An injection of $625,000 will go towards new staffing positions as well as training for teachers

School District 72 recently received a funding boost from the provincial government.

An injection of $625,000 will go towards new staffing positions as well as training for teachers during Professional Development (Pro-D) Days.

The funds come from the B.C. Education Ministry’s $165 million Learning Improvement Fund, which was announced last spring and built up with savings from the teacher’s strike last school year.

The money forwarded to School District 72 was allocated to both CUPE (Canadian Union of Public Employees) workers and teachers.

A total of $146,112 went to CUPE to pay an additional 36 working minutes each week between 119 Education Assistants in schools.
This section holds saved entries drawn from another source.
Calculated properties

Formula, Space group, Theory, Result, measured
CaAl₂C₂, "P-3m1, no. 164", PBEsol, ion-clamped dielectric constant 9.08; frequency of the lowest Γ-point optical mode 201 1/cm; highest phonon frequency at Γ with the non-analytical term correction 742 1/cm; average polar-mode frequency ⟨ω⟩ 306 1/cm, -
NaBeP, "C2/m, no. 12", HSE06, ion-clamped dielectric constant 5.87; frequency of the lowest Γ-point optical mode 53 1/cm; highest phonon frequency at Γ with the non-analytical term correction 749 1/cm, -
Li₂P₂S₆, "C2/m, no. 12", r2SCAN, ion-clamped dielectric constant 4.89, -
Rb₂SeI₂Br₄, "I4/m, no. 87", r2SCAN, ion-clamped dielectric constant 4.92, -
fluorite-type SrF₂, -, HSE06, "ion-clamped dielectric constant 2.09; lowest optic-mode frequency ω_opt,min 206 1/cm; maximum phonon frequency ω_max 382 1/cm", "electronic permittivity 2.08 (square of refractive index, labelled sodium D line)"
Zn₄Be₃Si₃O₁₂S, "P-43n, no. 218", r2SCAN, ion-clamped dielectric constant 3.07; frequency of the lowest Γ-point optical mode 100 1/cm; highest phonon frequency at Γ with the non-analytical term correction 1034 1/cm, -
Cs₃Pb₂F₇, "Pc, no. 7", r2SCAN, ion-clamped dielectric constant 2.61; frequency of the lowest Γ-point optical mode 13 1/cm; highest phonon frequency at Γ with the non-analytical term correction 410 1/cm; average polar-mode frequency ⟨ω⟩ 83 1/cm, -
NaZnF3, R3c, r2SCAN, ion-clamped dielectric constant 2.16; frequency of the lowest Γ-point optical mode 121 1/cm; highest phonon frequency at Γ with the non-analytical term correction 512 1/cm; average polar-mode frequency ⟨ω⟩ 189 1/cm, -
ScAlCO, R-3m, PBEsol, ion-clamped dielectric constant 8.98; frequency of the lowest Γ-point optical mode 130 1/cm; highest phonon frequency at Γ with the non-analytical term correction 767 1/cm; largest principal component of the Born dynamical charge on scandium 5.41 e; largest principal refractive index 3.11, -
KC₄N₃, "Pmmn, no. 59", r2SCAN, ion-clamped dielectric constant 2.32; frequency of the lowest Γ-point optical mode -21 1/cm; highest phonon frequency at Γ with the non-analytical term correction 2285 1/cm, -
AgSbP₂Se₆, "R-3, no. 148", r2SCAN, ion-clamped dielectric constant 8.67; frequency of the lowest Γ-point optical mode 15 1/cm; highest phonon frequency at Γ with the non-analytical term correction 459 1/cm, -
KVBr₆, "R-3, no. 148", r2SCAN, ion-clamped dielectric constant 9.92, -
KLaSiS4, P21, r2SCAN, ion-clamped dielectric constant 4.26; frequency of the lowest Γ-point optical mode 66 1/cm; highest phonon frequency at Γ with the non-analytical term correction 589 1/cm; average polar-mode frequency ⟨ω⟩ 98 1/cm, -
9R-BaGeO₃, "R-3m, no. 166", r2SCAN, ion-clamped dielectric constant 3.96; frequency of the lowest Γ-point optical mode 82 1/cm; highest phonon frequency at Γ with the non-analytical term correction 730 1/cm; average polar-mode frequency ⟨ω⟩ 148 1/cm, -
Li₂TlLuO₄, "I-4m2, no. 119", r2SCAN, "ion-clamped dielectric constant 4.98; lowest optic-mode frequency ω_opt,min 41 1/cm; highest phonon frequency at Γ with the non-analytical term correction 622 1/cm; frequency ω for in-phase motion of lithium and its periodic copies 268 1/cm", -
K₂NbSbO₆, "I4/mmm, no. 139", r2SCAN, ion-clamped dielectric constant 4.61; frequency of the lowest Γ-point optical mode 95 1/cm; highest phonon frequency at Γ with the non-analytical term correction 864 1/cm; average polar-mode frequency ⟨ω⟩ 180 1/cm, -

Computed values

## rock-salt CeN
r2SCAN+rVV10 results
maximum on-site magnetic moment: 0.56 μB
magnetization: 0.24 T
abs((N_↑ − N_↓)/(N_↑ + N_↓)) at EF: 64 %
ferromagnetic stabilization energy relative to the lowest competing magnetic order: 5 meV per magnetic atom

## Fe2P [P-62m]
r²SCAN results
maximum on-site magnetic moment: 2.46 μB
magnetization: 1.11 T
abs((N_↑ − N_↓)/(N_↑ + N_↓)) at EF: 63 %
experiment: ordered moment = 2.2 μB (for Fe, the largest, at the site with five P neighbours, by neutron diffraction), saturation moment per atom = 0.98 μB (single crystal, 4.2 K, magnetization along the principal axes)

## Ni6CdSb [P4/mmm]
r²SCAN results
remark: the magnetic order is undecided
maximum on-site magnetic moment: 0.60 μB
magnetization: 0.00 T
abs((N_↑ − N_↓)/(N_↑ + N_↓)) at EF: 0.0 %
ferromagnetic stabilization energy relative to the lowest competing magnetic order: -3.7 meV per magnetic atom

## ScMnCoSi2 [I-4m2]
r²SCAN results
maximum on-site magnetic moment: 2.84 μB
magnetization: 0.59 T
abs((N_↑ − N_↓)/(N_↑ + N_↓)) at EF: 57 %
ferromagnetic stabilization energy relative to the lowest competing magnetic order: 27 meV per magnetic atom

DFT results

With SevenNet-l3i5 (machine-learned potential), we obtain for Al3ReZr3Si2 [P-62m] a lowest optical phonon at the zone centre (negative if imaginary) of 111.8 cm⁻¹.

With DFT-LDA, we obtain for Co2AlPb2 [P-3m1] a lowest optical phonon at the zone centre (negative if imaginary) of 64.52 cm⁻¹.

With r2SCAN meta-GGA, we obtain for Hg3Cd2Te5 [I-4m2] a lowest optical phonon at the zone centre (negative if imaginary) of 18.76 cm⁻¹.

With SevenNet-0 (machine-learned potential), we obtain for Cd2Co3 [P4/mmm] (remark: doubtful: it relaxed to a cell whose proportions differ from the given one's by over 8%) a lowest optical phonon at the zone centre (negative if imaginary) of 40.52 cm⁻¹.

With GGA-PBEsol, we obtain for Hf3SiO [Cmcm] a lowest optical phonon at the zone centre (negative if imaginary) of 96.80 cm⁻¹.

Calculations on Pd2PtCo [Pmmm] with HSE06 hybrid DFT yield a lowest optical phonon at the zone centre (negative if imaginary) of 93.42 cm⁻¹.

With EAM (force field), we obtain for AuPtMo [Cmmm] a lowest optical phonon at the zone centre (negative if imaginary) of 66.12 cm⁻¹.

With HSE06 hybrid DFT, we obtain for rorisite (CaFCl) [P4/nmm] (+2.4% biaxial strain in the (001) plane) a lowest optical phonon at the zone centre (negative if imaginary) of 114.5 cm⁻¹.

“This additional time shall be used for consultation on IEP’s (Individualized Education Plans for those with special needs), safety plans, debriefing and collaboration,” said Superintendent Tom Longridge, in his report to the board of education.

CUPE also received funding for two new, 25-hour per week educational assistant positions, and one 20-hour per week educational assistant. Money was also allocated to bump up one educational assistant’s working week by five hours.

Teachers were allocated $478,887 from the Learning Improvement Fund to add one full-time elementary counsellor, a behavioural resource teacher, as well as a part-time instructional support teacher and a support coordinator. A part-time literacy/numeracy teacher and an academic intervention instructor were also funded.

Longridge said $52,641 will go towards teacher training on Pro-D day to address challenges in the classroom.

The funds will “provide training to teachers for FASD (Fetal Alcohol Spectrum Disorder), behavioural intervention strategies, autism training, and non-violent crisis intervention training,” Longridge said.

The final portion allocated to teachers will build up a 30 per cent reserve for the second semester of this school year “to support staffing needs that arise for the second semester.”

Funding was spread out based on discussions with all the schools in the district last spring and again in the fall, to determine where there was the most need.

The Learning Education Fund doubled from $30 million to $60 this year due to a province-wide operational savings of $37 million thanks to last March’s three-day teacher walkout.

The first $60 was distributed last month, while a further $60 million will be allocated to the fund in 2013-14, and $75 million will be injected in 2014-15 and each year after that, as per the 2012 education budget.